The question of whether genuine pluralism is possible without lapsing into relativism is a good one, especially as at the other spectrum we could be left withholding dogmatic and immutable religious beliefs refusing to encounter the other in dialogue and friendship. During a talk, Balpreet Singh Boparai, the legal counsel of the World Sikh Organization of Canada, recounted a wonderful story from his tradition that emphasized solidarity, one of Bhai Kanhaiya who served water even to enemy soldiers. When asked to explain himself, Kanhaiya’s response was that he did not see an enemy, but only human beings. This is the same essential belief that compels me to say as a Christian, Dominus Iesus (Jesus is Lord), and have a deep reverence for my fellow human beings as stamped indelibly with the image of God. Revering all human beings does not mean erasing their difference or demanding a relation with them on unilateral terms. As our Indigenous friends keep reminding us, human beings are a unity. It is the particularity of each person that adduces his or her sanctity.

Andrew Bennett, the Chair of the Cabinet of Canadians, reminded us that the Muslim woman wearing her hijab, and the Sikh wearing his turban, along with the collar of the priest are tangible reminders of faith in the public sphere that we should all applaud and defend with gratitude as fellow believers and citizens.

The Road Ahead

As we reflect on the gift of this gathering, I am struck with wonder about it. It is clear to me that we need to continue to work within our own faith communities to strengthen them, and to have a posture of invitation where we welcome others not just into our homes, but especially into our places of worship.

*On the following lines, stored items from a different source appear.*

Calculated properties

Crystal  Symmetry  Case  Theory  Density of states within about 0.4 eV of the Fermi energy [states/eV per atom]
NbWS3Te  Pmm2  -  r²SCAN+rVV10  0.408
hexagonal PtCaP  P-6m2, No. 187  silver on the platinum site (Ag_{Pt}), 25% Ag-doped  LDA  0.361
rhombohedral Ti8C4NO3  R-3m, No. 166  neutral oxygen vacancy defect (Vac_{O}), supercell of 32 atoms  r²SCAN+D3(BJ)  0.366
rhombohedral AlV7  R-3m, No. 166  zinc on the aluminum site (Zn_{Al}), substituted fraction x = 1/4  r²SCAN+D3(BJ)  1.228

Looking ahead to 2067, it’s hard to predict what will transpire in the ensuing decades. But I’m certain that our places of worship will continue to thrive. Gustav Mahler, the German composer, once said, “Tradition is not the worship of ashes, but the passing on of the flame.” While carrying the torch, and looking to pass it on, I hope that the camaraderie and nobility of my peers will strengthen Canada’s common good in the years ahead. Whether they lead quiet virtuous lives like George Eliot’s Dorothea in Middlemarch or be a gallant public witness like Alessandro Manzoni’s Cardinal Borromeo in The Betrothed , I pray that we keep and pass on the flame as we “vie one with another in good works.” (Qur’an, Al-Maidah, 5:48) I for one, like the Blessed Virgin, will keep all these things and ponder them in my heart for a long while.